Gaudy Night by Dorothy L. Sayers – 20 Books of Summer 2024

Gaudy Night by Dorothy L. Sayers was first published in 1935 and it was a re-read for me, for at least the third time. The first time I read it was in the late 1970s. I think this one might be a love or hate book as I’ve realised over the years that some people hate it. I think they think that Sayer’s writing is pretentious because she did write quite a lot of quotes, bits of poems. I still love it and I’ve decided to re-read the other Lord Peter Wimsey books soon, in order this time. He probably annoys some readers, I just think he is funny and I’m pretty sure she modelled him and his ‘man’ Bunter on Wodehouse’s Wooster and Jeeves.

Anyway, the setting is mainly a women’s college in Oxford where Harriet Vane has gone to do some academic research. Shrewsbury is her old college so she knows some of the staff. Not all is well though, some of the staff and students have been receiving poison pen letters, and they think that as Harriet writes detective novels she might be able to get to the bottom of it all.

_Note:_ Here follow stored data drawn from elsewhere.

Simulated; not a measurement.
{"formula": "LaCO", "space_group": "C2/m", "property": "thermal expansion", "method": {"name": "the quasi-harmonic approximation to first order (Grüneisen's relation), by finite displacements in r²SCAN", "program": "The DFT code for the forces and stresses, with our own scripts for the phonons and their sums", "known_error": "In our test of r²SCAN on 31 insulators without moments, mostly simple and all bonded in three dimensions, which left out unsettled results, the mean coefficient near 300 K was typically 9% from the measured one, and nine in ten were within 20%."}, "notes": ["Wavevectors q are in the reciprocal axes of the conventional cell.", "The remaining notes are on the crystal's structure and ground state.", "The gap in r²SCAN is typically 20 to 30% too narrow, by our tests."], "structure": {"cell": {"a": 7.087, "b": 4.003, "c": 7.351, "beta": 95.47}, "sites": [["La", "4i", 0.184, 0, 0.2077], ["C", "4i", 0.4594, 0, 0.5718], ["O", "4i", 0.1524, 0, 0.8794]], "relaxed_in": "r²SCAN", "starting_structure": "a calculated one from the Materials Project"}, "values": {"mean_linear_expansion_at_300_K_1e-6_per_K": null}, "ground_state": {"method": "r²SCAN", "program": "dft", "energy_above_hull_meV_per_atom": 34, "magnetic_order": "none"}, "notes_on_the_results": {"notes": ["The expansion isn't settled, since its modes vary too much over the zone: a set of wavevectors and a finer one give mean linear coefficients of 8.8 and 7.9 × 10⁻⁶/K, and differ by up to 6.0 in one direction. The numbers that follow may be far off, and aren't counted as results. The phonons are frozen waves at 5 special wavevectors, in supercells of up to 24 atoms, with the crystal pulled and pushed by up to 0.8%. As a check, a set that samples the zone more coarsely (one special wavevector, in a supercell of 24 atoms) gives a mean coefficient of 8.8 × 10⁻⁶/K and a mean Grüneisen parameter of 1.17, both at 300 K. In one direction the two sets' coefficients differ by up to 6.0 × 10⁻⁶/K. Both sets were chosen by the learned potentials PET-MAD and PET-OMat, which give 5.8 and 9.8 × 10⁻⁶/K for the mean coefficient at 300 K, on structures that the potentials relaxed and DFT didn't.", "At 300 K the mean linear coefficient is 7.9 × 10⁻⁶/K: 8.1 along a, 11.6 along b and 2.6 along c. The mean coefficient is 6.8 at 200 K, 8.4 at 400 K, 8.6 at 500 K, 8.9 at 700 K and 9.0 at 1000 K, and averages 8.7 from 300 to 1000 K. By 1300 K its length in one direction has changed by over 1.7%, beyond which this first-order theory isn't trusted. At face value, and if the crystal stays solid, it gives 9.1 at 1300 K. The modes and the stiffness are kept as at 0 K, so above 300 K a real crystal's coefficient usually rises further than these do. At 100 K these wavevectors give 3.6, which may be far off, since they stand poorly for the lowest modes.", "At 300 K the coefficient is the mean Grüneisen parameter, 1.05, times the heat capacity, 1.98 J/(K cm³), over three times the bulk modulus, 87.1 GPa by Reuss's bound, all at the volume that zero-point motion gives at 0 K. The first two multiply to the thermal pressure coefficient, by which the pressure rises at fixed volume: 2.07 MPa/K. The full quasi-harmonic approximation, which lets the crystal soften as it swells, gives 8.4 × 10⁻⁶/K, and in insulators tends to overshoot. Here the full approximation takes each frequency as a straight line in the strain. In our test on seven cubic crystals, a fifth to a third of its rise over the first-order value came from that simplification.", "The lowest third of the modes, at 123 cm⁻¹ on average and with 89% of their kinetic energy on La, have a Grüneisen parameter of 0.63, and add 1.9 × 10⁻⁶/K to the mean coefficient. For the middle third (241 cm⁻¹, 66% on C) those are 1.66 and 4.5, and for the highest (645 cm⁻¹, 70% on O) 0.81 and 1.5. In the coarser set of wavevectors the parameters differ from these by up to 0.33, and the frequencies by up to 13%. Modes with a negative Grüneisen parameter cancel 10% of what the rest adds. In the coarser set that share is 0%.", "In so low a symmetry the expansion's principal directions needn't be the cell's axes. The three principal coefficients are −2.3, 11.6 and 14.5 × 10⁻⁶/K at 300 K. The lowest lies at 52° to a, 90° to b and 33° to c, and the highest at 38° to a, 90° to b and 57° to c. At that rate β changes by −0.91° for each 1000 K.", "Zero-point motion changes the static crystal's volume by +0.56%, and warming to 300 K by a further +0.42%, which makes 17.47 Å³ per atom. That takes the bulk modulus from the static crystal's 89.1 GPa to 85.4. The heat capacity at 300 K is 20.7 J/(K·mol of atoms) at constant volume, and 20.9 at constant pressure.", "The calculated modes' frequencies follow, in cm⁻¹ at the volume of 0 K, with each one's Grüneisen parameter under an even pressure in brackets. At q = (0, 0, 1/2), which stands for 12.5% of the zone: 20 (−14), 45 (5.62), 85 (1.13), 86 (0.33), 89 (0.64), 155 (0.85), 206 (1.67), 221 (2.54), 226 (2.20), 255 (1.34), 300 (1.24), 314 (1.04), 338 (1.55), 348 (1.10), 360 (1.16), 384 (0.58), 526 (0.38), 1917 (0.27). At q = (1, 0, 1/2), which stands for 12.5% of the zone: 92 (0.06), 102 (0.45), 117 (0.74), 125 (1.23), 182 (1.81), 193 (0.41), 214 (0.77), 233 (2.33), 238 (2.24), 242 (1.92), 247 (0.75), 250 (2.02), 319 (0.83), 321 (0.28), 350 (0.96), 453 (0.85), 490 (0.72), 1919 (0.28). At q = (1/4, 1/4, −1/2), which stands for 25.0% of the zone: 71 (1.07), 77 (−0.08), 102 (1.09), 107 (1.09), 155 (1.19), 168 (0.78), 220 (2.21), 226 (1.37), 232 (2.31), 236 (2.29), 249 (0.56), 285 (1.37), 327 (0.97), 351 (0.78), 359 (1.05), 446 (0.79), 494 (0.58), 1918 (0.27). At q = (3/4, 1/4, −1/2), which stands for 25.0% of the zone: 97 (0.10), 114 (0.95), 121 (0.74), 137 (1.45), 178 (0.86), 185 (1.25), 212 (1.68), 220 (1.37), 237 (1.38), 241 (2.11), 249 (2.21), 267 (1.44), 296 (0.87), 327 (0.54), 369 (0.84), 463 (0.77), 478 (0.71), 1918 (0.27). At q = (1/2, 1/2, 1/2), which stands for 25.0% of the zone: 93 (0.20), 98 (0.17), 118 (0.01), 126 (1.55), 177 (1.89), 193 (1.50), 214 (0.86), 229 (1.87), 239 (2.33), 246 (0.27), 248 (2.25), 266 (2.23), 313 (0.60), 326 (0.59), 361 (1.03), 452 (0.74), 484 (0.66), 1918 (0.27).", "In DFT the crystal has no imaginary mode at the wavevectors that were calculated for these numbers, near the volume that zero-point motion gives it. It is stable throughout the zone in the learned potentials PET-MAD and PET-OMat, on structures that the potentials relaxed and DFT didn't. Left out are defects, melting and other changes of phase, and any anharmonicity beyond the modes' shift with strain.", "A separate calculation of its harmonic spectrum, by frozen waves, found no imaginary mode at its own wavevectors."]}, "run_times": {"this_property": ["The learned potential PET-MAD, relaxation, and quasi-harmonic phonons in supercells (6-atom unit cell): 3.8 min on 4 vCPUs (AMD EPYC).", "The learned potential PET-OMat, relaxation, and quasi-harmonic phonons in supercells (6-atom unit cell): 3.8 min on 4 vCPUs (AMD EPYC).", "r²SCAN single point, 212 runs: from 11 s (6 atoms, 240 k-points) to 64 s (12 atoms, 84 k-points, 536 eV cutoff) on 4 vCPUs (Intel Xeon), summing to 1.8 h.", "r²SCAN single point, 184 runs (24 atoms): from 10 s to 40 s (both of those: 36 k-points) on 16 vCPUs, summing to 69 min.", "Together these used 26 vCPU-hours."]}}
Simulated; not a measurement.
{"formula": "InAsS3", "space_group": "Pnma", "property": "point defect", "of": {"defect": "S on As's site"}, "method": {"name": "HSE06 supercell at one k-point, with the atoms held where r²SCAN+rVV10 left them after a search in PBEsol, and corrected for its size", "program": "VASP 6.6.1, with our DFT code for the band gap and the permittivities, and pydefect 0.10.1 for the correction"}, "notes": ["Charges from +1 to −1 were calculated, in a supercell of 60 atoms whose images lie 9.5 Å apart. There, at one mean-value k-point, away from Γ, VASP relaxed eleven defect structures with PBEsol, and then, with r²SCAN+rVV10, the best at each charge that the defect held. A relaxation stops, often at its first step in the second functional, once it is predicted to gain under 4 meV more in the first or 8 meV in the second, and that gain is counted. One that runs out of steps may have up to 50 meV left. The size correction (after Kumagai and Oba) uses a static permittivity of 12 to 30 by axis.", "Only the nearest neighbours are listed, so longer bonds may be left out.", "The remaining notes are on the crystal's structure and ground state.", "The gap in r²SCAN+rVV10 is typically 20 to 30% too narrow, by our tests."], "values": {"host_band_gap_eV": 1.66, "stable_charges": [1, -1], "further_charges_may_be_stable": true, "transition_levels": [{"charges": "+1/-1", "above_valence_band_eV": 0.78, "below_conduction_band_eV": 0.88}]}, "structure": {"cell": {"a": 9.501, "b": 3.68, "c": 13.216}, "sites": [["In", "4c", 0.1467, 0.25, 0.0414], ["As", "4c", 0.0479, 0.25, 0.634], ["S", "4c", 0.0011, 0.25, 0.8794], ["S", "4c", 0.1583, 0.25, 0.4807], ["S", "4c", 0.3162, 0.25, 0.2001]], "relaxed_in": "r²SCAN+rVV10", "starting_structure": "a guess, made by putting other elements into another crystal's structure, and relaxing or resizing it with learned potentials"}, "ground_state": {"method": "r²SCAN+rVV10", "program": "our DFT code", "energy_above_hull_meV_per_atom": 43, "magnetic_order": "none"}, "notes_on_the_results": {"notes": ["VASP then ran HSE06 on four of the defect's structures and on the perfect cell, with the atoms held. Those are the states that were stable in r²SCAN or might become so, and the hybrid hasn't tested any other charge. The valence-band top is the perfect cell's highest level, moved by r²SCAN's step from its k-point to the true top, and the gap of 1.7 eV is HSE06's by our DFT code.", "As the Fermi level rises through the gap, the defect's charge goes from +1 to −1. (+1/−1) lies 0.78 eV above the valence-band top and 0.88 eV below the conduction-band bottom. It takes more than one electron at once, but there the charge 0 lies 0.06 eV higher, so near that a negative U isn't shown.", "Counting from the valence-band top, the study from r²SCAN+rVV10's energies, in the same gap, has (+1/0) at 0.71 eV; (0/−1) at 0.81 eV.", "At a charge of +1, it has 3 S at 2.05 to 2.13 Å, where As had 3 S at 2.28 to 2.41 Å. At a charge of −1, it has 2 S at 2.04 to 2.09 Å, where As had 3 S at 2.28 to 2.41 Å (of which 1 S is now 3.02 Å away), and lies 0.7 Å off the site.", "The remaining notes are on the crystal's structure and ground state.", "An estimate puts this formula's other structure higher. It rests on a stored DFT result in our DFT code's r²SCAN, shifted by a fit to the scale of our DFT code's r²SCAN+rVV10. Only the shift depends on a structure that a learned potential relaxed."], "on_the_method": {"known_error": "This sort of defect wasn't checked systematically, but donors' levels deeper than 0.1 eV were 0.3 eV from measured ones on average, and anion vacancies' 0.5 eV."}}, "run_times": {"this_property": ["Our DFT code, r²SCAN single point, 2 runs (20 atoms): 17 s (20 k-points) and 25 s (84 k-points) on 4 vCPUs (AMD EPYC).", "Our DFT code, r²SCAN single point with band energies (20 atoms, 20 k-points, bands at 68 k-points): 10 s on 16 vCPUs (AMD EPYC).", "Our DFT code, r²SCAN single point with band energies, 3 runs (20 atoms, 20 k-points): from 14 s (bands at 7 k-points) to 28 s (bands at 18 k-points) on 4 vCPUs (AMD EPYC), summing to 58 s.", "Our DFT code, HSE06 single point with band energies (20 atoms, 32 k-points, bands at 3 k-points): 3.2 min on 32 vCPUs (Intel Xeon).", "Our DFT code, r²SCAN single point with band energies (20 atoms, 48 k-points, bands at 4 k-points): 23 s on 4 vCPUs (Intel Xeon).", "Our DFT code, r²SCAN DFPT Γ-point phonons, permittivity and Born charges with their ground state (20 atoms, 60 k-points, further k-points of its own for the field's response): 4.6 min on 16 vCPUs (Intel Xeon).", "pydefect, finite-size charge corrections, 15 runs: 2 to 3 s each on 4 vCPUs, summing to 38 s.", "Its runs, timed or not, include those on the perfect crystal, and the semilocal search for the defect's structures."]}}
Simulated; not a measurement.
{"formula": "La2CuScTe5", "space_group": "Cmc2_1", "property": "relaxed structure and formation energy", "method": {"name": "r²SCAN+rVV10", "program": "dft"}, "notes": ["A learned potential took the relaxation's first steps, and DFT finished it. No distortion of lower symmetry was looked for, except any that an order of spins or orbitals brings, so the crystal may be unstable against one.", "The values with spin–orbit coupling rest on a further run, with no atom moved. All the others leave it out.", "The hull is built from a list of measured and predicted phases of these elements, in the same method. Most of those were relaxed by a learned potential and then loosely by DFT, which in a few left the potential's cell as it was.", "In our tests the cohesive energies of 22 transition metals missed by 0.4 eV per atom on average, and a compound carries its elements' errors in proportion.", "A label such as La1 counts that element's sites, in the structure's order.", "Our list of phases has no other structure of this formula, so none was compared.", "r²SCAN+rVV10 puts Cu's and Ag's filled d levels too high, so such a compound's gap is typically 0.6 to 1.1 eV too narrow, and can close."], "caution": "Some of these results are doubtful; see the notes after them.", "structure": {"cell": {"a": 4.311, "b": 18.846, "c": 12.849}, "sites": [["La", "4a", 0, 0.1113, 0], ["La", "4a", 0, 0.1251, 0.3807], ["Cu", "4a", 0, 0.4266, 0.2355], ["Sc", "4a", 0, 0.1895, 0.678], ["Te", "4a", 0, 0.0445, 0.6333], ["Te", "4a", 0, 0.288, 0.0255], ["Te", "4a", 0, 0.3064, 0.3366], ["Te", "4a", 0, 0.3497, 0.6874], ["Te", "4a", 0, 0.5, 0.4057]], "relaxed_in": "r²SCAN+rVV10", "before_relaxation": {"source": "a calculated one from the Alexandria database", "space_group": "Cmc2_1", "cell": {"a": 4.327, "b": 18.993, "c": 12.896}, "sites": [["La", "4a", 0, 0.1113, 0], ["La", "4a", 0, 0.1252, 0.3811], ["Cu", "4a", 0, 0.4253, 0.2342], ["Sc", "4a", 0, 0.189, 0.6782], ["Te", "4a", 0, 0.0448, 0.6303], ["Te", "4a", 0, 0.2875, 0.0251], ["Te", "4a", 0, 0.306, 0.3383], ["Te", "4a", 0, 0.3491, 0.6876], ["Te", "4a", 0, 0.4998, 0.4053]]}}, "values": {"formation_energy_eV_per_atom": -1.474, "energy_above_hull_meV_per_atom": 2, "cohesive_energy_eV_per_atom": 4.73, "band_gap_eV": 0.3, "gap_is_direct": true, "least_direct_gap_eV": 0.3, "density_g_per_cm3": 6.52, "volume_Å3_per_atom": 29.0, "magnetic_order": "none", "formation_energy_with_spin_orbit_eV_per_atom": -1.467, "band_gap_with_spin_orbit_eV": 0.21, "least_direct_gap_with_spin_orbit_eV": 0.21, "dimensions_of_bonding": 3, "is_polar": true, "nearest_neighbours_Å": {"Cu–Te": 2.58, "Sc–Te": 2.79, "La–Te": 3.21}, "neighbours": {"La1 and La2": "8 Te at 3.21 to 3.58 Å", "Cu": "4 Te (2 at 2.58, 1 at 2.59 and 1 at 2.61 Å) and 2 Sc at 3.16 Å [CuTe₄, with angles of 92, 108, 113 and 116°]", "Sc": "6 Te at 2.79 to 3.02 Å and 2 Cu at 3.16 Å [ScTe₆ octahedron, angles 83 to 100°]", "Te1": "2 Cu at 2.58 Å, 1 Sc at 2.79 Å and 2 La at 3.40 and 3.58 Å", "Te2": "2 Sc at 2.94 Å (94° apart) and 3 La (2 at 3.28 and 1 at 3.35 Å)", "Te3": "1 Cu at 2.61 Å, 2 Sc at 2.97 Å and 3 La (2 at 3.39 and 1 at 3.46 Å)", "Te4": "1 Sc at 3.02 Å and 4 La (2 at 3.31 and 2 at 3.32 Å)", "Te5": "1 Cu at 2.59 Å and 4 La (2 at 3.21 and 2 at 3.24 Å)"}, "lowest_mixture_of_other_formulas": [{"formula": "La3ScTe6", "space_group": "Pnnm", "share_of_atoms": 0.37, "formation_energy_eV_per_atom": -1.788, "structure_is_by_analogy": true}, {"formula": "LaTe2", "space_group": "P4bm", "share_of_atoms": 0.333, "formation_energy_eV_per_atom": -1.642, "structure_is_from": "the Materials Project"}, {"formula": "Sc2Te3", "space_group": "Fddd", "share_of_atoms": 0.185, "formation_energy_eV_per_atom": -1.442, "structure_is_from": "the Materials Project"}, {"formula": "Cu", "share_of_atoms": 0.111}], "energy_above_that_mixture_meV_per_atom": 2}, "notes_on_the_results": {"notes": ["With a gap as narrow as this crystal's, r²SCAN+rVV10 can put the wrong valley lowest, as it does in Ge.", "Through its 8 Te, La1 shares faces with 3 La, edges with 3 La, 2 Cu and 3 Sc, and corners with 4 La, 2 Cu and 3 Sc. Through its 8 Te, La2 shares faces with 3 La and 1 Sc, edges with 3 La and 2 Sc, and corners with 4 La, 5 Cu and 2 Sc. Through its 4 Te, Cu shares edges with 2 La and 2 Sc, and corners with 7 La and 2 Cu (Cu–Te–Cu 113°). Through its 6 Te, Sc shares a face with 1 La, edges with 5 La, 2 Cu and 2 Sc, and corners with 5 La.", "The formation energy is relative to double hcp La, fcc Cu, hcp Sc (ferromagnetic in r²SCAN+rVV10, unlike the real metal; the moments lower that metal by about 40 meV per Sc atom) and trigonal Te.", "No moments survive from a start with parallel spins.", "The band gap is direct, at Γ.", "Spin–orbit coupling changes the gap by at most a third, and on average narrows the direct gaps by under a third of the least one, so the bands are taken not to be inverted by it. Its band edges weren't searched for again with spin–orbit coupling, so its gap with that may be too wide."], "on_the_method": {"known_error": "On compounds with a large volume per atom in our tests, it missed measured formation enthalpies by 0.06 eV per atom and volumes by 1.7% on average. Its competing phases and elements may have used any of our builds. Put on one zero, their energies agreed within 0.13 meV per atom in nine of ten, but about one magnetic run in fifty ended in another state."}}, "run_times": {"relaxation_and_ground_state": ["The learned potential PET-MAD, first guess at the structure, which DFT may not use (18 atoms): 15 s on 4 vCPUs (AMD EPYC).", "r²SCAN+rVV10 single point, 4 runs (18 atoms): from 20 s (24 k-points, light settings) to 46 s (20 k-points, spin-polarised) on 4 vCPUs (AMD EPYC), summing to 2.2 min.", "r²SCAN+rVV10 single point (18 atoms, 80 k-points): 13 s on 16 vCPUs (AMD EPYC).", "r²SCAN+rVV10 relaxation (18 atoms, 40 k-points, 6 steps): 30 s on 16 vCPUs (AMD EPYC).", "r²SCAN+rVV10 single point with band energies, 2 runs (18 atoms, 80 k-points): 19 s (bands at 4 k-points) and 38 s (bands at 69 k-points) on 16 vCPUs (AMD EPYC).", "r²SCAN+rVV10+SOC single point with band energies (18 atoms, 24 k-points, bands at 9 k-points): 56 s on 16 vCPUs (AMD EPYC).", "Together these used 51 vCPU-minutes."]}}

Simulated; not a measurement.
{"series": "IrI3* → IrI2* + I*, on the clean faces of conductors", "what_changes": "the face", "about": "These values are gathered from the members' own records, and the series may have further members that aren't given here. A pair of members is compared in the methods that have both. The methods disagree on it if two put it in opposite orders, each by more than any stated margin, and it's otherwise too close to tell if one is within that margin. Signs are counted likewise. A percentage is null where the mean size is within the margin. Agreement between methods doesn't show that they're right.", "quantities": [{"quantity": "the reaction's energy, in eV", "methods_and_checks": ["Plane-wave PAW DFT. rev-vdW-DF2 made the structures and vibrations, from starts that learned potentials proposed, and r²SCAN+rVV10, optB88-vdW and RPBE are single points on those structures. optB88-vdW is close kin to rev-vdW-DF2, so their agreement shows little, and RPBE has no dispersion, so it binds large fragments too weakly. A star marks what is adsorbed. Each fragment is alone in its cell on a clean face, where a film that grows is crowded and rough. Energies are electronic, with no zero-point energy unless they say so. Against 9 binding energies of H, O and small molecules on Ru, Rh and Ir, derived from measurements, the mean absolute error was 0.33 eV (29% of the mean size) in rev-vdW-DF2, 0.49 (43%) in r²SCAN+rVV10, 0.33 (29%) in optB88-vdW and 0.29 (25%) in RPBE. In rev-vdW-DF2, all of them were too strong. RPBE's error is mostly that of NH₃ and two alkanes, which it binds too weakly or not at all. In rev-vdW-DF2, 7 differences between them of over 0.2 eV (0.61 on average) were 25% off, and 100% had the right sign. So rev-vdW-DF2 missed our pass mark (0.2 eV and 25%, with differences under 50% off and 85% right in sign). Trends between faces are barely tested. No measured case had a halogen, a precursor or a large ligand, or was on Mo or a compound. In all 26 whole reactions that were checked against tabulated enthalpies (of metal halides, carbonyls and RuO₄), all four methods put the way from the gaseous precursor to the film too far uphill, by a mean 1.6 to 1.9 eV a molecule (47% to 57% of the mean size). Their spread doesn't show this error, and how it's shared among the steps is unknown."], "members": [{"member": "Ir(111)", "rev-vdW-DF2": -0.06, "r²SCAN+rVV10": -0.17, "optB88-vdW": 0.05, "RPBE": -0.01}, {"member": "IrAl(110)", "rev-vdW-DF2": -0.39, "r²SCAN+rVV10": -0.49, "optB88-vdW": -0.41, "RPBE": -0.54}, {"member": "IrSi(011)", "rev-vdW-DF2": -0.44, "r²SCAN+rVV10": -0.46, "optB88-vdW": -0.51, "RPBE": -0.55}], "agreement": {"margin": 0.05, "all methods but RPBE": {"on_each_member's_sign": {"agree": 2, "disagree": 0, "too_close_to_tell": 1}, "on_each_pair's_order": {"agree": 2, "disagree": 0, "too_close_to_tell": 1}}, "all methods": {"on_each_member's_sign": {"agree": 2, "disagree": 0, "too_close_to_tell": 1}, "on_each_pair's_order": {"agree": 2, "disagree": 0, "too_close_to_tell": 1}}, "r²SCAN+rVV10 against rev-vdW-DF2": {"on_each_member's_sign": {"agree": 3, "disagree": 0}, "on_each_pair's_order": {"agree": 2, "disagree": 0, "too_close_to_tell": 1}, "mean_difference": -0.0767, "mean_absolute_difference_as_percent_of_the_mean_size": 25.8, "mean_absolute_difference_in_changes_between_members_as_percent_of_their_mean_size": 23.7}, "optB88-vdW against rev-vdW-DF2": {"on_each_member's_sign": {"agree": 2, "disagree": 0, "too_close_to_tell": 1}, "on_each_pair's_order": {"agree": 2, "disagree": 0, "too_close_to_tell": 1}, "mean_difference": 0.00667, "mean_absolute_difference_as_percent_of_the_mean_size": 22.5, "mean_absolute_difference_in_changes_between_members_as_percent_of_their_mean_size": 47.4}, "RPBE against rev-vdW-DF2": {"on_each_member's_sign": {"agree": 2, "disagree": 0, "too_close_to_tell": 1}, "on_each_pair's_order": {"agree": 2, "disagree": 0, "too_close_to_tell": 1}, "mean_difference": -0.07, "mean_absolute_difference_as_percent_of_the_mean_size": 34.8, "mean_absolute_difference_in_changes_between_members_as_percent_of_their_mean_size": 52.6}}}, {"quantity": "the barrier, as the rise from the reactants to the highest of them, the top and the products, in eV", "methods_and_checks": ["Plane-wave PAW DFT. rev-vdW-DF2 made the structures and vibrations, from starts that learned potentials proposed, and r²SCAN+rVV10, optB88-vdW and RPBE are single points on those structures. optB88-vdW is close kin to rev-vdW-DF2, so their agreement shows little, and RPBE has no dispersion, so it binds large fragments too weakly. A star marks what is adsorbed. Each fragment is alone in its cell on a clean face, where a film that grows is crowded and rough. Energies are electronic, with no zero-point energy unless they say so. Against 15 barriers of small molecules on Ru, Rh, Ir and NiAl, derived from measurements (three are those of functionals that match molecular beams, one of them RPBE), the mean absolute error was 0.41 eV (46% of the mean size) in rev-vdW-DF2, 0.50 (55%) in r²SCAN+rVV10, 0.35 (39%) in optB88-vdW and 0.16 (18%) in RPBE. On average rev-vdW-DF2 put the 7 from the gas 0.56 eV (77%) too low, the 5 splittings on the surface 0.29 eV (31%) too low and the 3 recombinations 0.28 eV (22%) too high. In rev-vdW-DF2, 29 differences between them of over 0.2 eV (0.87 on average) were 58% off, and 86% had the right sign. So rev-vdW-DF2 missed our pass mark (0.2 eV and 25%, with differences under 50% off and 85% right in sign). RPBE met it. Trends between faces are barely tested. No measured case had a halogen, a precursor or a large ligand, or was on Mo or a silicide. In all 26 whole reactions that were checked against tabulated enthalpies (of metal halides, carbonyls and RuO₄), all four methods put the way from the gaseous precursor to the film too far uphill, by a mean 1.6 to 1.9 eV a molecule (47% to 57% of the mean size). Their spread doesn't show this error, and how it's shared among the steps is unknown."], "members": [{"member": "Ir(111)", "rev-vdW-DF2": 0.22, "r²SCAN+rVV10": 0.17, "optB88-vdW": 0.28, "RPBE": 0.31}, {"member": "IrAl(110)", "rev-vdW-DF2": 0.07, "r²SCAN+rVV10": 0.08, "optB88-vdW": 0.04, "RPBE": 0.05}, {"member": "IrSi(011)", "rev-vdW-DF2": 0.37, "r²SCAN+rVV10": 0.34, "optB88-vdW": 0.34, "RPBE": 0.25}], "agreement": {"margin": 0.05, "all methods but RPBE": {"on_each_member's_sign": {"agree": 2, "disagree": 0, "too_close_to_tell": 1}, "on_each_pair's_order": {"agree": 3, "disagree": 0}}, "all methods": {"on_each_member's_sign": {"agree": 2, "disagree": 0, "too_close_to_tell": 1}, "on_each_pair's_order": {"agree": 2, "disagree": 1}}, "r²SCAN+rVV10 against rev-vdW-DF2": {"on_each_member's_sign": {"agree": 3, "disagree": 0}, "on_each_pair's_order": {"agree": 3, "disagree": 0}, "mean_difference": -0.0233, "mean_absolute_difference_as_percent_of_the_mean_size": 13.6, "mean_absolute_difference_in_changes_between_members_as_percent_of_their_mean_size": 20.0}, "optB88-vdW against rev-vdW-DF2": {"on_each_member's_sign": {"agree": 2, "disagree": 0, "too_close_to_tell": 1}, "on_each_pair's_order": {"agree": 3, "disagree": 0}, "mean_difference": 0.0, "mean_absolute_difference_as_percent_of_the_mean_size": 18.2, "mean_absolute_difference_in_changes_between_members_as_percent_of_their_mean_size": 30.0}, "RPBE against rev-vdW-DF2": {"on_each_member's_sign": {"agree": 2, "disagree": 0, "too_close_to_tell": 1}, "on_each_pair's_order": {"agree": 2, "disagree": 1}, "mean_difference": -0.0167, "mean_absolute_difference_as_percent_of_the_mean_size": 34.8, "mean_absolute_difference_in_changes_between_members_as_percent_of_their_mean_size": 70.0}}}]}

Things escalate though and even Harriet is targeted with letters, grafitti appears, there’s vandalism, destruction of academic work and all sorts of nastiness going on. Harriet decides that she needs help from Lord Peter, but he is out of the country and uncontactable.

Meanwhile she meets Peter’s nephew for the first time and he doesn’t realise that Harriet is completely in the dark about large parts of Peter’s life, he’s far from being the sybaritic poseur and posh twit that she thought him to be. When he’s out of the country he’s on important government business. Harriet begins to revise her feelings about Peter.

In a weird way this is my comfort read, – well – that and du Maurier’s Rebecca.

Do you have a comfort read that you turn to now and again? My mother-in-law’s was Gone with the Wind, but I am never going to go to that one.

 

The House in Norham Gardens by Penelope Lively – 20 Books of Summer

The House in Norham Gardens cover

This is my second book from my 20 Books of Summer list.

The House in Norham Gardens by Penelope Lively was first published in 1974. The setting is Oxford, a large rambling house at number 40 Norham Gardens, where 14 year old Clare Mayfield lives with her two elderly aunts. The 19 rooms in the house are stuffed with artefacts, nothing has ever been thrown away and the attic even has trunks full of her great grandparents’ clothes. Clare’s parents are dead and she has more or less become the carer for her aunts who are becoming quite frail. In the past the aunts had taken a lead in Oxford academic society and they have high hopes for Clare’s future which seem well-founded as Clare is a good scholar. However when Clare finds a strangely painted tribal shield in the attic it somehow preys on her mind. It must have belonged to her great-grandfather who had been a famous anthropologist. A combination of the shield and the money worries of running the household on a shoestring culminate in her schoolwork going to pot.

The aunts had previously agreed to having a lodger to help pay the bills and Maureen adds quite a bit of humour to the book. But more money is required and a young student of anthropology from Uganda moves in to the house too. John Sempebwa becomes a good friend as Clare shows him around Oxford and they visit museums, one of which exhibits tribal art.

This is a really good read and considering it was written 46 years ago it was way ahead of the times as it deals with British colonialism and the plundering of often sacred objects from other countries and cultures, something that academics are now arguing about and often unwilling to give up.

This book is set in winter and if I had realised that I would probably have saved it to read in winter, near Christmas maybe. It seems that Oxford suffers freezing cold and snowy winters. Poor Clare was often battling against snow and ice while on her bike. It helped cool me down during our recent mini heatwave.